Series.skew(axis=None, skipna=None, level=None, numeric_only=None)

Parameters

axis: This is optional. It indicates 0 or ‘index’. This is the axis on which the function will be applied.

skipna: This is optional. When computing the result, specify True to exclude NA/null values. The default value is True.

level: This is optional. It indicates the level (int or str). If the axis is a MultiIndex (hierarchical), count along a particular level, collapsing into a scalar. The level name is specified by str.

numeric_only: This is optional. Pass True to include just float, int, or boolean data. False by default

Return Value:

If a level is given, it returns a scalar or a series. The unbiased skew along the given axis is returned by the skew() function of the Pandas Series.

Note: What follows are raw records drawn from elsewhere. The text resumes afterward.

Computed values

Within DFT (r2SCAN), NaLi$_{4}$Sc$_{6}$Cr$_{3}$O$_{6}$(CO$_{3}$)$_{10}$ (P-1, triclinic) is found to have a G-modulus of 39 GPa and a modulus of elasticity in tension of 98 GPa.
Within DFT (r2SCAN), Mn4CoIr3 (P63/mmc) is found to have a G-modulus of 98 GPa and a modulus of elasticity in tension of 249 GPa.
Within DFT (r2SCAN), the manganese telluride Mn$_{3}$Te$_{4}$ (P-43m, cubic) is found to have a G-modulus of 6 GPa and a modulus of elasticity in tension of 16 GPa.
Within r2SCAN+U, the zirconium vanadium oxide ZrVO$_{3}$ (R-3, rhombohedral) is found to have a G-modulus of 66 GPa and a modulus of elasticity in tension of 175 GPa.
Within DFT (r2SCAN), the titanium gallium boride Ti$_{2}$GaB$_{2}$ (P-6m2, hexagonal) is found to have a G-modulus of 138.8 GPa and a modulus of elasticity in tension of 327 GPa.
SmTc3B2 (P6/mmm) was studied in DFT (r2SCAN), where its G-modulus equals 70 GPa and its modulus of elasticity in tension equals 187 GPa.
Within DFT (r2SCAN), BaIn$_{2}$Ge$_{6}$As$_{2}$ (P6$_{3}$/mmc, hexagonal) is found to have a G-modulus of 40 GPa and a modulus of elasticity in tension of 97 GPa.
Pb11Mg18O40 (C2/m) was studied in DFT (r2SCAN), where its G-modulus equals 49 GPa and its modulus of elasticity in tension equals 130 GPa.
Within DFT (PBEsol), the copper nickel aluminum sulfide Cu$_{7}$NiAl$_{8}$S$_{16}$ (P-4m2, tetragonal) is found to have a G-modulus of 35 GPa and a modulus of elasticity in tension of 93 GPa.
Within DFT (r2SCAN), YTh2MnC3 (P4/mmm) is found to have a G-modulus of 70 GPa and a modulus of elasticity in tension of 176 GPa.
the rubidium barium niobium telluride RbBa$_{5}$Nb$_{2}$Te$_{10}$ (I422, tetragonal) was studied in DFT (r2SCAN), where its G-modulus equals 13 GPa and its modulus of elasticity in tension equals 34 GPa.
Within r2SCAN+rVV10, the gallium tin antimonide GaSn$_{4}$Sb (P6$_{3}$mc, hexagonal) is found to have a G-modulus of 27 GPa and a modulus of elasticity in tension of 68 GPa.
Ca$_{4}$Y$_{4}$Mn$_{2}$Fe$_{2}$GaZr$_{3}$O$_{24}$ (Cc, monoclinic) was studied in DFT (r2SCAN), where its G-modulus equals 88 GPa and its modulus of elasticity in tension equals 226 GPa.
the neodymium copper oxide Nd$_{2}$Cu$_{2}$O$_{5}$ (Pbam, orthorhombic) was studied in r2SCAN+U, where its G-modulus equals 63 GPa and its modulus of elasticity in tension equals 166 GPa.
Within DFT (r2SCAN), the potassium calcium aluminum fluoride KCaAl$_{2}$F$_{9}$ (C222$_{1}$, orthorhombic) is found to have a G-modulus of 34 GPa and a modulus of elasticity in tension of 84 GPa.
the sodium mercury zinc arsenide Na$_{2}$HgZnAs$_{2}$ (P2$_{1}$/m, monoclinic) was studied in r2SCAN+rVV10, where its G-modulus equals 24 GPa and its modulus of elasticity in tension equals 62 GPa.
the nickel palladium germanide NiPdGe (P-62m, hexagonal) was studied in DFT (r2SCAN), where its G-modulus equals 54 GPa and its modulus of elasticity in tension equals 146 GPa.
the titanium telluride Ti$_{2}$Te$_{3}$ (C2/m, monoclinic) was studied in r2SCAN+rVV10, where its G-modulus equals 36 GPa and its modulus of elasticity in tension equals 88 GPa.
Within DFT (r2SCAN), ScWB4 (Cmmm) is found to have a G-modulus of 191 GPa and a modulus of elasticity in tension of 451 GPa.
Within r2SCAN+U, copper(II) gallate (Imma, orthorhombic) is found to have a G-modulus of 69 GPa and a modulus of elasticity in tension of 185 GPa.
Y$_{3}$ZrCr$_{6}$Mn$_{2}$Al$_{6}$C$_{6}$ (Cm, monoclinic) was studied in DFT (r2SCAN), where its G-modulus equals 104 GPa and its modulus of elasticity in tension equals 244 GPa.
Within DFT (r2SCAN), YFeO3 (R3m) is found to have a G-modulus of 64 GPa and a modulus of elasticity in tension of 170 GPa.
Within DFT (r2SCAN), chalcopyrite magnesium silicon arsenide is found to have a G-modulus of 32 GPa and a modulus of elasticity in tension of 83 GPa.
Pb2Ni2O7 (Fd-3m) was studied in DFT (r2SCAN), where its G-modulus equals 50 GPa and its modulus of elasticity in tension equals 137 GPa.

Pandas Series skew() Function in Python

Example1

Approach:

  • Import pandas module using the import keyword.
  • Import numpy module using the import keyword.
  • Give the category(level) values as arguments list to from_arrays() functions
  • Pass some random list, index values from the above and name as Numbers as the arguments to the Series() function of the pandas module to create a series.
  • Store it in a variable.
  • Print the above-given series
  • Printing the skew of all elements in the given series using the skew() function
  • Printing the skew of each level of the series using level=’DataType’
  • Printing the skew of each level of the series using level=0.
  • The Exit of the Program.

Below is the implementation:

# Import pandas module using the import keyword.
import pandas as pd
# Import numpy module using the import keyword.
import numpy as np
# Give the category(level) values as arguments list to from_arrays() functions
gvn_indx = pd.MultiIndex.from_arrays([
    ['positive', 'negative', 'positive', 
     'positive', 'negative', 'negative']],
    names=['DataType'])
# Pass some random list, index values from the above and name as Numbers
# as the arguments to the Series() function of the pandas module to create a series.
# Store it in a variable.
gvn_series = pd.Series([2, 3, 4, 5, 1, 2], 
              name='Numbers', index=gvn_indx)
# Print the above given series
print("The given series is:")
print(gvn_series)
print()

# Printing the skew of all elements in the given series 
# using the skew() function
print("Skew of all elements in the given series:")
print(gvn_series.skew())
print()
# Printing the skew of each level of the series using level='DataType'
print("Skew of all level values using level='DataType':")
print(gvn_series.skew(level='DataType'))
print()
# Printing the skew of each level of the series using level=0
print("Skew of all level values using level=0:")
print(gvn_series.skew(level=0))

Output:

The given series is:
DataType
positive    2
negative    3
positive    4
positive    5
negative    1
negative    2
Name: Numbers, dtype: int64

Skew of all elements in the given series:
0.4180715202995426

Skew of all level values using level='DataType':
DataType
positive   -0.93522
negative    0.00000
Name: Numbers, dtype: float64

Skew of all level values using level=0:
DataType
positive   -0.93522
negative    0.00000
Name: Numbers, dtype: float64

Example2

Approach:

  • Import pandas module using the import keyword.
  • Pass some random key-value pair(dictionary), index list as arguments to the DataFrame() function of the pandas module to create a dataframe.
  • Store it in a variable.
  • Print the given dataframe.
  • Apply skew() function on the student_marks column of the dataframe to get the unbiased skew of all the values of the student_marks column and print the result.
  • The Exit of the Program.

Below is the implementation:

# Import pandas module using the import keyword.
import pandas as pd
# Pass some random key-value pair(dictionary), index list as arguments to the 
# DataFrame() function of the pandas module to create a dataframe
# Store it in a variable.
data_frme = pd.DataFrame({
  "student_rollno": [1, 2, 3, 4],
  "student_marks": [75, 79, 87, 89]},
  index= ["virat", "nick" , "jessy", "sindhu"]
)
# Print the given dataframe
print("The given Dataframe:")
print(data_frme)
print()
# Apply skew() function on the student_marks column of the dataframe to
# get the unbiased skew of all the values of the student_marks
# column and print the result.
print("The unbiased skew of student_marks column of the dataframe:")
print(data_frme["student_marks"].skew())

Output:

The given Dataframe:
        student_rollno  student_marks
virat                1             75
nick                 2             79
jessy                3             87
sindhu               4             89

The unbiased skew of student_marks column of the dataframe:
-0.228727758587297